Task description:
According to the text on drawing and sketching, what name is given to people's tendency to place greater artistic value on images when they can see the work that has gone into them?

Text provided:

There is, suggests Slade, an in-built honesty to drawing, and particularly to sketching. ‘‘Sketches often provide physical evidence of the thought and effort that goes into their production. You might see guide lines, reworking and even corrected errors and smudges.”
Psychologists have noted that people tend to place greater artistic value on images when they can see the work that has gone into them — a tendency known as the “effort heuristic”. They are also more likely to connect emotionally with the work if they can detect the human hand, says Goldsmiths’ Chamberlain. “There’s an argument that if we see a brush stroke, we almost recreate it, and that’s part of the connection we feel with the artist — you can feel the intention.”
Perhaps to capitalize on this, some architects now show presentation drawings that look hand-drawn but are actually generated entirely by computer. “It’s totally fake,” says Brillhart. “They just take a computer image into Photoshop and put filters over it to make it look like it’s drawn by hand. It’s kind of amusing — instead of just sitting down and drawing for an hour, they spend eight hours making it look like a hand drawing.”
This could backfire, warns Chamberlain: “If something looks like it’s handmade but just not quite, that’s probably worse than just looking purely digital. We don’t like that uncanny sense, blurring the boundary of looking like real life when it’s not.” It’s a similar effect to the “uncanny valley” phenomenon in robotics, where machines that are too lifelike make us uneasy.
Thinking with our hands
Perhaps drawing will one day be what separates us from the robots. Organizations such as The Big Draw emphasize drawing as an innate human activity, an instinct as much as a learned skill, which children pick up naturally and automatically. The hand is less a tool for externalizing imaginative thought, rather it works together with the brain and eye as a single thought-generating entity. “Drawing is knowledge,” argues Kate Mason, director of The Big Draw. “It’s that process of illumination as you’re doing it — it’s not the end product at all. A lot of people talk about going into almost a meditative state, where they can just focus on the shape, the form, and it opens up new ways of thinking.”

Maurice Brennan on drawing and thinking
“For drawing to operate well it has to be an extension of your thinking — literally a physical presentation of your thought processes. Even now on CAD software, you really can’t do that early stage design — just putting planes and lines into space. I think that’s one of the key things about manual drawing, you’re able to put ideas down and move on from them very quickly. You find people who are at quite an advanced stage in a project still doing elaborate freehand sketches. Not because it’s the easiest way to develop that part of the design, more because it allows a freedom to think, unencumbered by a computer screen.”
“A lot of people talk about going into almost a meditative state, where they can just focus on the shape, the form, and it opens up new ways of thinking”

Listed records:
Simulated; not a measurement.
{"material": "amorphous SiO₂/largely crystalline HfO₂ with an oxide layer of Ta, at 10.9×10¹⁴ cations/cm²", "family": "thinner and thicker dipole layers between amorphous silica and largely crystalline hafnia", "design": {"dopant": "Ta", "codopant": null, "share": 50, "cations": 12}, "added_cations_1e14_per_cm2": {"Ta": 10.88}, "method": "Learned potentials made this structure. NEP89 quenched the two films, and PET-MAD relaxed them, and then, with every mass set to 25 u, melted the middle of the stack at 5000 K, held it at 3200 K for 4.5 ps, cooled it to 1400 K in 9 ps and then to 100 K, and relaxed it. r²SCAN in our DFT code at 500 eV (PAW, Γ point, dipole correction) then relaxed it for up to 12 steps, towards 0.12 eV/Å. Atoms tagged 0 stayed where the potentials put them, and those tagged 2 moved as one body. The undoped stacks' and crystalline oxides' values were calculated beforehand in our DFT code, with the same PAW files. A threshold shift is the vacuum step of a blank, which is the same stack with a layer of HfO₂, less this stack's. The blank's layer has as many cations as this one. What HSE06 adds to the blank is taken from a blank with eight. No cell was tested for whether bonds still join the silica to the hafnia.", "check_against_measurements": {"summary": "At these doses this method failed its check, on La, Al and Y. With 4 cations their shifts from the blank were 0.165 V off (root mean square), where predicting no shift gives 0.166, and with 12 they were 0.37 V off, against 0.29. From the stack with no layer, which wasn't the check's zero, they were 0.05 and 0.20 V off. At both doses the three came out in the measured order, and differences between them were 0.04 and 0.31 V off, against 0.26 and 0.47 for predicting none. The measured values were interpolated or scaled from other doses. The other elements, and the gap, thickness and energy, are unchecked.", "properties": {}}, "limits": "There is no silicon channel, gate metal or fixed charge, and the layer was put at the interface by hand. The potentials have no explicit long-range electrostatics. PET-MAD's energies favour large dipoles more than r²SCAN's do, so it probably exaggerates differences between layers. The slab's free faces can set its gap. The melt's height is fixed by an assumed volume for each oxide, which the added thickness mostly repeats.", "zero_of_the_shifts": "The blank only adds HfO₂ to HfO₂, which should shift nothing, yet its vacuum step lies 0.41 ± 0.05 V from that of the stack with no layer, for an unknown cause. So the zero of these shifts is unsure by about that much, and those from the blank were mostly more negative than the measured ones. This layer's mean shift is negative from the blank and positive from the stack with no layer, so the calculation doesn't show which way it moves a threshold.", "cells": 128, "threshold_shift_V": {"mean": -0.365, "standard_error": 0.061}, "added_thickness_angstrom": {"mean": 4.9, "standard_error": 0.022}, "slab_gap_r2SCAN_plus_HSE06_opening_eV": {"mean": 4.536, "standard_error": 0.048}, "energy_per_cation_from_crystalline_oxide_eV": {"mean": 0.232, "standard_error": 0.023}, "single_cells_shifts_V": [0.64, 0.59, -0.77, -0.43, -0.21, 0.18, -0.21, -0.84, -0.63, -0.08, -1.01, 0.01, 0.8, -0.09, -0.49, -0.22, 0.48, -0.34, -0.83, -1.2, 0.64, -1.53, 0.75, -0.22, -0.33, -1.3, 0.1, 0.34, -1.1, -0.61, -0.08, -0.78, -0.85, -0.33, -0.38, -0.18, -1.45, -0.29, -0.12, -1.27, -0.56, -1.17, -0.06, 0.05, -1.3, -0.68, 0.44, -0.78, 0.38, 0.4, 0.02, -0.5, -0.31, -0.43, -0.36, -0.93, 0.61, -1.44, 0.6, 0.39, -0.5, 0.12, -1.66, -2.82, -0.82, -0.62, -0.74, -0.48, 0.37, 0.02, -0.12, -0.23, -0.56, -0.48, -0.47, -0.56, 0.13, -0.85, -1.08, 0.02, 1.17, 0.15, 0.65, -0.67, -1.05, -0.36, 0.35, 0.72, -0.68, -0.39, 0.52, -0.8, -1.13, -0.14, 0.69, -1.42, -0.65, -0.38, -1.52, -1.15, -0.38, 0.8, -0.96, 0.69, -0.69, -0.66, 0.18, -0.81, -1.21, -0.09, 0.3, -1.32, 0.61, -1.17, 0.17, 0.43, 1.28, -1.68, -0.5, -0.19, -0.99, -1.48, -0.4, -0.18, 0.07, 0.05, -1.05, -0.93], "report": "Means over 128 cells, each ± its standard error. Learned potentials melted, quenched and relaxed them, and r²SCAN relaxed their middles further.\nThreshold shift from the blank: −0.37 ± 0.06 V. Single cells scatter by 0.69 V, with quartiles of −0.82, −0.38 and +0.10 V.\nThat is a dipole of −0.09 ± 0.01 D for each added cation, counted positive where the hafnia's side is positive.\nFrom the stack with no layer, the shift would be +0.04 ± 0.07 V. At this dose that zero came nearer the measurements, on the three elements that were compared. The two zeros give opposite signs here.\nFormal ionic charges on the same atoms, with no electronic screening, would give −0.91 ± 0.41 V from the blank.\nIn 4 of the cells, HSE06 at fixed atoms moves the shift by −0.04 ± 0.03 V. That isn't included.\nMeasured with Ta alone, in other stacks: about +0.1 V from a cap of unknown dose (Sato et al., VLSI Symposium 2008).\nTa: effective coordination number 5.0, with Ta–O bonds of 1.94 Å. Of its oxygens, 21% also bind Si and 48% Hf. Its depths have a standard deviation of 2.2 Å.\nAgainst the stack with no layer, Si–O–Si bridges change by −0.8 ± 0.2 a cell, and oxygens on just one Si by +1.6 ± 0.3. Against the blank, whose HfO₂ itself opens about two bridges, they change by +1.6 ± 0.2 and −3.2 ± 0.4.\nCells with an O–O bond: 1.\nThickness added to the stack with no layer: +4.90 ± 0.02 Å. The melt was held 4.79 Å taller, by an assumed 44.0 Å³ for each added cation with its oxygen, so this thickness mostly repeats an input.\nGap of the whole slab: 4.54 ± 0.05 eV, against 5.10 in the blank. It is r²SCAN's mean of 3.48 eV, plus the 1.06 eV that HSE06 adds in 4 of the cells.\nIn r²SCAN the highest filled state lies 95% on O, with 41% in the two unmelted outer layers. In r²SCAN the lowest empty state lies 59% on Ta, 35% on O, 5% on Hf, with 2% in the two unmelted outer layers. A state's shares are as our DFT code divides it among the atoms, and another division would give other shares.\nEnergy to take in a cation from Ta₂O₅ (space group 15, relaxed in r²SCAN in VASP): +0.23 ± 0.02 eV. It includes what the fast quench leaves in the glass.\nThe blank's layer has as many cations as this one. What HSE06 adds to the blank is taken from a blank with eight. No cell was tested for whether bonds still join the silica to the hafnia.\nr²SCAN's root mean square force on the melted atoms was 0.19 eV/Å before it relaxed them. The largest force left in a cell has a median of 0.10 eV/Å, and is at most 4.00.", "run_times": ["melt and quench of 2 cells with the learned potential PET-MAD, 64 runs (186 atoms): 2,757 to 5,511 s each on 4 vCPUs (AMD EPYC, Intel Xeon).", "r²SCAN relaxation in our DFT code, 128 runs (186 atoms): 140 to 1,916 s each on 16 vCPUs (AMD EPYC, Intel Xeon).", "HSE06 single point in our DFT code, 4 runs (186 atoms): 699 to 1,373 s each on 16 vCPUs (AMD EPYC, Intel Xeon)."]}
...
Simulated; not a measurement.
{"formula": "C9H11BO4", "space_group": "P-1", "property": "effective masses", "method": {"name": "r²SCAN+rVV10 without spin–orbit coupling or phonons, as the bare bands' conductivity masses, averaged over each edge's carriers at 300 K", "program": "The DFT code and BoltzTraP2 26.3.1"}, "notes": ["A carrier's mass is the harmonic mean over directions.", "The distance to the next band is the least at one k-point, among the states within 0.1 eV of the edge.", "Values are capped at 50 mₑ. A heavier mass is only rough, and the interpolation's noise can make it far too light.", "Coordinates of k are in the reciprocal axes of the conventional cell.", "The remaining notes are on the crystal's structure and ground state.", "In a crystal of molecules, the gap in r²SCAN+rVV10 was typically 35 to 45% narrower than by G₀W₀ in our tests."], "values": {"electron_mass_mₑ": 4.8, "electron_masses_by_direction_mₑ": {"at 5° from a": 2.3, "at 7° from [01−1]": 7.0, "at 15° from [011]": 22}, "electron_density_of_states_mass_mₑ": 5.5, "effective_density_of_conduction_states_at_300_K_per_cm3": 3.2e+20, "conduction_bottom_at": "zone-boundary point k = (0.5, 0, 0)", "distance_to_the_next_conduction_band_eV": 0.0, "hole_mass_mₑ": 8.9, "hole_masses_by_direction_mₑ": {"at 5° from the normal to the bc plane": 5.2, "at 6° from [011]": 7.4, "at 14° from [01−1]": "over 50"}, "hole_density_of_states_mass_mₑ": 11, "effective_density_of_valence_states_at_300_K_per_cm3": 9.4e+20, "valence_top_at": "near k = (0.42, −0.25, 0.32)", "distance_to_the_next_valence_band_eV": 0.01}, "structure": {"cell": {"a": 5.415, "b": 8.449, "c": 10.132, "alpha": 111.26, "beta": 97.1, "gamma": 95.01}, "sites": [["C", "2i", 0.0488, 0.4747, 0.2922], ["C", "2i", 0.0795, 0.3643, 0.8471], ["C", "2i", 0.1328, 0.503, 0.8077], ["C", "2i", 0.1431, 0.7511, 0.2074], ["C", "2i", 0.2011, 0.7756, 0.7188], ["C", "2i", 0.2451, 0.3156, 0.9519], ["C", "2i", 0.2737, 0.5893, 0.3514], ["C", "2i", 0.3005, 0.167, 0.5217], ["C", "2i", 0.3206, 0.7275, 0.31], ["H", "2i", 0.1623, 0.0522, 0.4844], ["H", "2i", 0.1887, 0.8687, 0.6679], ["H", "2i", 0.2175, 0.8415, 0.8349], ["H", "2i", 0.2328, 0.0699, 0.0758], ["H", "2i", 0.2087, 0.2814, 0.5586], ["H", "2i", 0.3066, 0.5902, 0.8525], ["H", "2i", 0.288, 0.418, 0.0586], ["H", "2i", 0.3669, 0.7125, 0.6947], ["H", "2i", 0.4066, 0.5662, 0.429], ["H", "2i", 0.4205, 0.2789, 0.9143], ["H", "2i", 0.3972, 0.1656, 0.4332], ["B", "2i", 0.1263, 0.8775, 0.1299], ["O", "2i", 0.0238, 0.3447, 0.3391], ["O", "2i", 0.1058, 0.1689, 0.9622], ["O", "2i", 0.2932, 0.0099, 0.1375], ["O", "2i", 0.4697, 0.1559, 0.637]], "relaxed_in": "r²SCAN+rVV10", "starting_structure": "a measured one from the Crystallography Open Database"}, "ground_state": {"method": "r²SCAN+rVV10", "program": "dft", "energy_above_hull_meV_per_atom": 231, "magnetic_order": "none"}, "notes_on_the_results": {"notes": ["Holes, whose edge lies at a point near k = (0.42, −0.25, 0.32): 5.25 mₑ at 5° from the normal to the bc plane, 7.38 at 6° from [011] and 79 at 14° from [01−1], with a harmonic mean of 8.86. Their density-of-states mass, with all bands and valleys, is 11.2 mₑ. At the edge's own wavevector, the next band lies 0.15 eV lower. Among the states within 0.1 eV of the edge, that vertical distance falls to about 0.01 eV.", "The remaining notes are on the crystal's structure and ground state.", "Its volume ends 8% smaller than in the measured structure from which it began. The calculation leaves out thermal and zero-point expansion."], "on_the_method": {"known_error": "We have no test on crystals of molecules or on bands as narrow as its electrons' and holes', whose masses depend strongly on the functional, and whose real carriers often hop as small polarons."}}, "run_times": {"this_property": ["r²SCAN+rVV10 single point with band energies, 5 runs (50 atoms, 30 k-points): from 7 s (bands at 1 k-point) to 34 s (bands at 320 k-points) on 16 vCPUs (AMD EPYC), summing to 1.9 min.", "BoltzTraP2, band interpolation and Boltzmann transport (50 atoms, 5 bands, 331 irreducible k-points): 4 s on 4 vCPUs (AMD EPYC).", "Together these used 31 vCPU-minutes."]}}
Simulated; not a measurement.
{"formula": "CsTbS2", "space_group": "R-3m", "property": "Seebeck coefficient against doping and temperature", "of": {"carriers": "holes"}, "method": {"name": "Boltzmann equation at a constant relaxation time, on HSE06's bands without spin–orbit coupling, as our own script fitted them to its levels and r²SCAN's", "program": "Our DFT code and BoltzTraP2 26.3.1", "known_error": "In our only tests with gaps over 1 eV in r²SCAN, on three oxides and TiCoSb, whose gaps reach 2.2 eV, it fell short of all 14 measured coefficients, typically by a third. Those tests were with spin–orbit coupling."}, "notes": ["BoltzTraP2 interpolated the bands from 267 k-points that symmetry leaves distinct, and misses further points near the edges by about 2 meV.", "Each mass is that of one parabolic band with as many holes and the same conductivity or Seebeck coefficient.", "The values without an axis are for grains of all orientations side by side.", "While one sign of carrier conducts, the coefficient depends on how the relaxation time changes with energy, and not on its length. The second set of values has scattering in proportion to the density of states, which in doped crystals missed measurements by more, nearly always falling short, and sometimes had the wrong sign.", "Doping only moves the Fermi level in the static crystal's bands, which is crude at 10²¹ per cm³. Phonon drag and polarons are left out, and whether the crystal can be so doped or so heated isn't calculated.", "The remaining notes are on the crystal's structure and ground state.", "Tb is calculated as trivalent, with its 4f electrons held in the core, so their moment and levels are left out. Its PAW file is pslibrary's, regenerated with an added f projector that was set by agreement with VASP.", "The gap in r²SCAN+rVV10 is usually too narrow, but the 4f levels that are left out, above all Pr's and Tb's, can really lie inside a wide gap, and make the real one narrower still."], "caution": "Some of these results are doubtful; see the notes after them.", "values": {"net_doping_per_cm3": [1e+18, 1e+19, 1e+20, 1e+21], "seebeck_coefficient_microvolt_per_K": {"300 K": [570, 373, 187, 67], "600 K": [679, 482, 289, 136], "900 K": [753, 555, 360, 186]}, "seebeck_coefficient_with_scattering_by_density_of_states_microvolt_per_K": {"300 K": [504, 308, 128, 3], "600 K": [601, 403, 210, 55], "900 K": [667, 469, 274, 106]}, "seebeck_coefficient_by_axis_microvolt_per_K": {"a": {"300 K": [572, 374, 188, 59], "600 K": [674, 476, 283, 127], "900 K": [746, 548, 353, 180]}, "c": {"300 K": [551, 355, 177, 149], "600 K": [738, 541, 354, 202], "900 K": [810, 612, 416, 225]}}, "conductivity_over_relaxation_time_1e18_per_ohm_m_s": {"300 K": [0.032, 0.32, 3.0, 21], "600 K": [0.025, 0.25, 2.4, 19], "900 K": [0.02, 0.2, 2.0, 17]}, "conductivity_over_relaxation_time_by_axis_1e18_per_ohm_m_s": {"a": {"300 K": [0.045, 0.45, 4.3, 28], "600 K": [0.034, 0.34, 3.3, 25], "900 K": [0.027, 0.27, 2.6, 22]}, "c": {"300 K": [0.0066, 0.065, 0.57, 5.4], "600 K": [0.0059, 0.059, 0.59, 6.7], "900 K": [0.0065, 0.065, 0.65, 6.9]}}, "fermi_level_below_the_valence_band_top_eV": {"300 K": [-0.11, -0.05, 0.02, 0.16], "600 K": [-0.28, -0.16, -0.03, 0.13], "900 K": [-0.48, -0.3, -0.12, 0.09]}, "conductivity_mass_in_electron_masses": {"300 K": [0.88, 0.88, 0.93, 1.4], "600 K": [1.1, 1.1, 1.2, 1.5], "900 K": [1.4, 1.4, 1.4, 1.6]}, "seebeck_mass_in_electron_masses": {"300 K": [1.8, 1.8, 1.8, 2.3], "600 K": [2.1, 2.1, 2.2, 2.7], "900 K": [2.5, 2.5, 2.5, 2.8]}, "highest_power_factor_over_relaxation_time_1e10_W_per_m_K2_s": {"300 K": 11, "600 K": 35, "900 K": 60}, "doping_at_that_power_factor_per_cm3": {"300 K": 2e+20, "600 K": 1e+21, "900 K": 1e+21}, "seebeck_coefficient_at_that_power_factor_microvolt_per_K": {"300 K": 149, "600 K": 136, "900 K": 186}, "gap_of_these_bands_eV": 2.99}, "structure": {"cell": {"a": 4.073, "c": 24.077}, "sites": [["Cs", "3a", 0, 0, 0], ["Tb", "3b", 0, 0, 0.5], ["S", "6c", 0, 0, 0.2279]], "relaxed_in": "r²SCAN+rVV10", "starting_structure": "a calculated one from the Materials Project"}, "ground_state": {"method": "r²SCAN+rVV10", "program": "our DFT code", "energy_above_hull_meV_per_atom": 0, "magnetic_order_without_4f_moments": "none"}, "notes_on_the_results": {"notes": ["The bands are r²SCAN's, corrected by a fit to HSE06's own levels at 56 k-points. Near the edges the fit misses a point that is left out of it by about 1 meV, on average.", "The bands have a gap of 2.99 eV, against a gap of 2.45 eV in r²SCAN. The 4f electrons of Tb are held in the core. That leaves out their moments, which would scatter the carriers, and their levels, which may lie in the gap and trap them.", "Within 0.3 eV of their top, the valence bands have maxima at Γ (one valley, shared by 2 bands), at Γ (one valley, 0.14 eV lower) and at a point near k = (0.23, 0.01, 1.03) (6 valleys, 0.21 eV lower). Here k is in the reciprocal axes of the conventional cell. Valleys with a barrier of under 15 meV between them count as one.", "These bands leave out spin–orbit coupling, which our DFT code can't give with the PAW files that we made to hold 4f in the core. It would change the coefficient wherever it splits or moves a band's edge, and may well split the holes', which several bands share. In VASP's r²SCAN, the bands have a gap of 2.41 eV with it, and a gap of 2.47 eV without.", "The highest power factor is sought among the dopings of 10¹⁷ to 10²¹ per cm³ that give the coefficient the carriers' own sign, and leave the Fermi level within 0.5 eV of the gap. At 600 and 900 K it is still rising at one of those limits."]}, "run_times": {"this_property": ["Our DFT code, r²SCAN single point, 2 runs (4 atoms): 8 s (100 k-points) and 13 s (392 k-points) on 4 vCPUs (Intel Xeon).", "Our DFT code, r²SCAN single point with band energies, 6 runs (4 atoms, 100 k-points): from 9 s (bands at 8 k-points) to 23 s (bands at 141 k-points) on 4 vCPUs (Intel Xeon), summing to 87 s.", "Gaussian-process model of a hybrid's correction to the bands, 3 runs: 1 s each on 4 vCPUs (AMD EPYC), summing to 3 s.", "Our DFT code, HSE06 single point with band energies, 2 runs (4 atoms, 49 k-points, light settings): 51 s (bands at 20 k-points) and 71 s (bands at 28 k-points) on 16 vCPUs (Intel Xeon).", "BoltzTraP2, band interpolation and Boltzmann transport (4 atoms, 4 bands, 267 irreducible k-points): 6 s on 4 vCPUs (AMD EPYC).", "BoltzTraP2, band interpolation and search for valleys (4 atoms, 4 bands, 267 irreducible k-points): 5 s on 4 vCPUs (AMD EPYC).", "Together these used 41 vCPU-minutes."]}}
==
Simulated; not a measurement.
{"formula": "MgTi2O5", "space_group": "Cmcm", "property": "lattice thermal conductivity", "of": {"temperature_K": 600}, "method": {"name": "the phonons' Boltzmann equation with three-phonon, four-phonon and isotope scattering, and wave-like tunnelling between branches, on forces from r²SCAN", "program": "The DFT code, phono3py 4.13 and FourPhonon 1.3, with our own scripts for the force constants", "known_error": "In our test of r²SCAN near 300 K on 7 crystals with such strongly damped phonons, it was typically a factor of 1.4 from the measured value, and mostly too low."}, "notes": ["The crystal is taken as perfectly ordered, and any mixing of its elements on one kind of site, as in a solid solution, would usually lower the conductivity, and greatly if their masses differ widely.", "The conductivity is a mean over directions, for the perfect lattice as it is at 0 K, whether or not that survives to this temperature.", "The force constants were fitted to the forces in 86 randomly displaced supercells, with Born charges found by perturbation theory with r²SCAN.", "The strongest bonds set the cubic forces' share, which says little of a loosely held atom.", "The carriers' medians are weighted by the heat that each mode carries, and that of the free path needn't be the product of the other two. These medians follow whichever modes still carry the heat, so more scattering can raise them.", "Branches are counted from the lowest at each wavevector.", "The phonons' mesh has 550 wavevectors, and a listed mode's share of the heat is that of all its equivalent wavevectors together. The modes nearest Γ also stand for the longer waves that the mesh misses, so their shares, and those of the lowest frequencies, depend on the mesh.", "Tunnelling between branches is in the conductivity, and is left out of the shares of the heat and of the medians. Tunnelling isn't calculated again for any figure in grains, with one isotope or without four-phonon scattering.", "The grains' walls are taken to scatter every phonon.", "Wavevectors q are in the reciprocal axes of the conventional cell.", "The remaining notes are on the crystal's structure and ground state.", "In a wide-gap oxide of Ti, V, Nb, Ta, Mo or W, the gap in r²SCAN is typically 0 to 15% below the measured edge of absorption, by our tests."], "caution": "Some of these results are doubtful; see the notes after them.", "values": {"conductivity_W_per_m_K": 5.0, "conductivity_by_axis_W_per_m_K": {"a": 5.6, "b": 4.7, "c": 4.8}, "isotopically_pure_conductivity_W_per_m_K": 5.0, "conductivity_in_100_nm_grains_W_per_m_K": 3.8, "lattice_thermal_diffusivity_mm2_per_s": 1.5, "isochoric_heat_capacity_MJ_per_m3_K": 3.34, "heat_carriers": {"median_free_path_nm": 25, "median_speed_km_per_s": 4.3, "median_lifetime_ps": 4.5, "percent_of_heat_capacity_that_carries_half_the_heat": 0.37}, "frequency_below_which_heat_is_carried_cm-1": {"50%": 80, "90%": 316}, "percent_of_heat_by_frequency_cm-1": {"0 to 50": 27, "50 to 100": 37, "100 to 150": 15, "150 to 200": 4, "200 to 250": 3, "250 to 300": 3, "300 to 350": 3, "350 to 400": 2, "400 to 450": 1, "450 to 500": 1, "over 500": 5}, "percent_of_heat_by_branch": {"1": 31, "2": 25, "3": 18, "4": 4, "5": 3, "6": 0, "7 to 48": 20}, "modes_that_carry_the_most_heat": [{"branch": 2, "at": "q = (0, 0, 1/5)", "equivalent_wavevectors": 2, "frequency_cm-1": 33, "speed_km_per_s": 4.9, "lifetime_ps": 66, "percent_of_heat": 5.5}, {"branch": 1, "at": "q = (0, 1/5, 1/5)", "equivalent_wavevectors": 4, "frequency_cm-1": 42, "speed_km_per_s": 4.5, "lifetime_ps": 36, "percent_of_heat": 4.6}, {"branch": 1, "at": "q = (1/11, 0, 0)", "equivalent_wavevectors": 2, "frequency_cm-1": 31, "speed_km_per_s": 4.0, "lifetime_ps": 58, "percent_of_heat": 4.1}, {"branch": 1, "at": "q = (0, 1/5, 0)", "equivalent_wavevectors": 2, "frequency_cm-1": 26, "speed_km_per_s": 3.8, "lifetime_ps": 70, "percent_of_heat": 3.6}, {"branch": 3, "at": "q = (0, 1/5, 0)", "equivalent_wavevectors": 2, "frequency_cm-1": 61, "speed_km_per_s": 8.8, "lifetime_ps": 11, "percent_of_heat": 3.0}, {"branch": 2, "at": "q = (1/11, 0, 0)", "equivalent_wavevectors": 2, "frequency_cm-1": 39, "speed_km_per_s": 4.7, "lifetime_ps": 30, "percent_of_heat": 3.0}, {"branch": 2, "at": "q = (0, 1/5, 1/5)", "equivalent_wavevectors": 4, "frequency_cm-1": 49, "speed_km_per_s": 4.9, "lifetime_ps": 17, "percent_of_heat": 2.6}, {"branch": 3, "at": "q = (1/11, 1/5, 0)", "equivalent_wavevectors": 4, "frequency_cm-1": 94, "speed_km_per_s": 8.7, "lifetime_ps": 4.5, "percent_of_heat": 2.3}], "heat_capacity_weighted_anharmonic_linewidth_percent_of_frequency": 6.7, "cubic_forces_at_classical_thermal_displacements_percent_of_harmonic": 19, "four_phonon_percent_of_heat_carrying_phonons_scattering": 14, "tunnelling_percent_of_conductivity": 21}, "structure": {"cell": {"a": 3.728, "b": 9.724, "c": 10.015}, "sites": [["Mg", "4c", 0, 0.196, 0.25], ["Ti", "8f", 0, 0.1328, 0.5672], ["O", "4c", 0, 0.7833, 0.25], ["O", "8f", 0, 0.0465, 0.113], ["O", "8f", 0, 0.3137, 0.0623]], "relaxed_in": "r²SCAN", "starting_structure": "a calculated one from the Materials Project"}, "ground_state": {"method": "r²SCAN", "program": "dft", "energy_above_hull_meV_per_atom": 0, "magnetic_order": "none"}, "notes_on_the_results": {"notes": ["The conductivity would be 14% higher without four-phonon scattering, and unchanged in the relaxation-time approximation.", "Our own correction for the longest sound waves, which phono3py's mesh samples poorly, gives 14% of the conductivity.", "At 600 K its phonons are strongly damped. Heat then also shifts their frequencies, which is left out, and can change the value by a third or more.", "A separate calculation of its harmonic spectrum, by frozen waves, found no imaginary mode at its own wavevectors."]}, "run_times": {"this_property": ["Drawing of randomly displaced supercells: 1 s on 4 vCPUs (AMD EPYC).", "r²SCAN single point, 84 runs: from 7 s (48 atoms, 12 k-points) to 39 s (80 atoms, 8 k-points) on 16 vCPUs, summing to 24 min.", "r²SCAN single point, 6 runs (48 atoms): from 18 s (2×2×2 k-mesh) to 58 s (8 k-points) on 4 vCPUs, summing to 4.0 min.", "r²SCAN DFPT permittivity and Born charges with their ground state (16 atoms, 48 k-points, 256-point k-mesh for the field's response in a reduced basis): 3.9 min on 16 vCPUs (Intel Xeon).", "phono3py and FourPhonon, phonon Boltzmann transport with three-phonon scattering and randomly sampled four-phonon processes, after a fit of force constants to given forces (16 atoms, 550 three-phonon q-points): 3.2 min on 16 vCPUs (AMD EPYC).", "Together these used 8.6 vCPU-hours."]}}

Task response:
The "effort heuristic".